The Central Highlands Province forms a transition zone between
the Basin and Range deserts of southern and western Arizona
and the high mesas of the Colorado Plateau. Again, an indistinct
"belt" of Precambrian metamorphic core complex ranges borders
and parallels the Central Highlands Province along its southern
edge. These metamorphic core complex ranges include the Buckskin
Mountains, Harcuvar Mountains, Harquahala Mountains, White Tank
Mountains, Buckeye Hills, Tortolito Mountains, Rincon Mountains,
and Pinaleno Mountains.
Four "pulses" of post-Paleozoic volcanism are recognized
in the Basin and Range Province of southern Arizona. The earliest
occurred during early-Cretaceous times and produced vast amounts
of andesite flows, tuffs, and agglomerates. The second pulse
occurred during Laramide times and produced abundant silicic
to intermediate flows, dikes, and plugs. Most of the mineralization
in southern Arizona is associated with this Laramide igneous
activity. The third pulse occurred during mid-Tertiary times
and produced vast amounts of rhyolite, basalt, and andesite.
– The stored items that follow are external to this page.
Simulation summary

With DFT-HSE06, we obtain for an O vacancy near the interface of SiO2 on Si(111) (2.2 Å into the amorphous SiO2 from interface 2, at a site bonded to 2 Si, Fermi level at the VBM of Si, against O2 molecules) (remark: one site in one model; probably a metastable form; not checked against measurements) a defect formation energy E_f for q = +2 of 5.85 eV and a defect formation energy E_f for q = +1 of 6.57 eV.
With rev-vdW-DF2, we obtain for MoCp adsorbed on Mo/Si-terminated tetragonal MoSi2(110) (remark: this method missed its lab check) a ΔEf (vs. Mo(s), CH4(g), H2(g)) of 5.00 eV.
Calculations on SiCl2CH2CHCH2 adsorbed on Si-terminated IrSi(011) (axes b < a < c) with rev-vdW-DF2 (remark: this method missed its lab check; some starts fell apart, so it may be short-lived) yield a formation energy relative to CH4(g), SiH4(g), HCl(g) and H2(g) of -1.07 eV.
With RPBE//rev-vdW-DF2, we obtain for Ta(NH)Br4/ε-TaN(10-11) (N-terminated surface) (remark: the same calculation in rev-vdW-DF2 missed its lab check) a formation energy ΔEf with respect to solid tantalum and gaseous HBr, NH3 and H2 of -6.55 eV.
With optB88-vdW//rev-vdW-DF2, we obtain for SiHN(CH3)2_ads on molybdenum (111) (remark: the same calculation in rev-vdW-DF2 missed its lab check) a formation energy relative to CH4(g), NH3(g), SiH4(g) and H2(g) of -1.15 eV.
Calculations on adsorbed cyclo[C(CH(CH3)2)CH2CH2CH(CH3)CHCH] on the Ru(10-15) surface with optB88-vdW//rev-vdW-DF2 (remark: the same calculation in rev-vdW-DF2 missed its lab check) yield a formation energy with CH4(g) and H2(g) as reference states of 5.22 eV.
Calculations on a-In-Ga-Zn-O (In:Ga:Zn = 2:3:1) containing an F_i defect (at a site where it rests at charge -1 as a fluoride ion, with F bonded to Zn at 2.10 Å, In at 2.18 Å, In at 2.55 Å, In at 2.63 Å, Fermi level at the conduction band minimum, against ½F2) with DFT-r2SCAN (remark: a learned potential made the glass; not checked against measurements; one site in one model) yield an E^f (q = -1) of -3.29 eV.
With r2SCAN+rVV10//rev-vdW-DF2, we obtain for Al(CH3)3F adsorbed on Al-terminated Al3Ti(110) (remark: the same calculation in rev-vdW-DF2 missed its lab check) a formation energy ΔEf with respect to solid aluminum and gaseous CH4, HF and H2 of -0.50 eV.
First-principles data

- Au2 Sb1 Sn1 (space group R-3m), +0.75% biaxial strain in the (11-20) plane: HSE12s calculated band gap 0.00 eV
- Zn2SnO4 (zinc orthostannate) (space group I-42m): DFT-HSE06 calculated band gap 2.73 eV
- SrPd7 (space group Fm-3m), on the lattice of CaPd7: DFT-PBEsol calculated band gap 0.00 eV
- In1 Ir1 Mg1 Zr1 (space group F-43m): B3PW91 calculated band gap 1.59 eV
- CaPdAuGa2 (space group I-4m2): DFT-HSE06 calculated band gap 0.00 eV
- GaAl2BP4 (space group R3m): HSE12 calculated band gap 2.00 eV
- Al1 B2 Ga2 N5 (space group Imm2), at 2 GPa: MS-PBEl calculated band gap 3.25 eV
- MgCdInBi (space group Pmmm), -0.8% uniaxial strain along [001]: vdW-DF-C09 calculated band gap 0.00 eV
- Al1 Ga2 N1 P2 (space group Imm2): r2SCANh calculated band gap 1.26 eV
- Pt1 Si3 Sr1 (space group I4mm): PBEsol+SOC calculated band gap 0.00 eV
- Br1 I5 In1 Na2 Sb1 (space group P1): GW (G0W0@r2SCAN) calculated band gap 2.28 eV
- Ca1 O3 Pd1 (space group P6_322): PBEsol+DMFT calculated band gap 2.76 eV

The final pulse occurred during Quaternary times and produced
widespread basalt flows.
The Little Horn Mountains are a highly weathered block of volcanic rock consisting of Cretaceous-age andesites and rhyolites and much younger Quaternary-age basalts. The Cretaceous andesites and rhyolites are known as the Kofa volcanics - these rocks comprise much of the Kofa Mountains, Tank Mountains, and Castle Dome Mountains. As it turns out, the Little Horn Mountains are mostly overlain by Quaternary basalts (which are generally barren of mineralization). Large exposures of Kofa volcanics occur along the western flank of the Little Horns and along the northern and southeastern slopes of the range. Any mineralization in the Little Horn Mountains would probably be associated with the Kofa volcanics, rather than the basalts.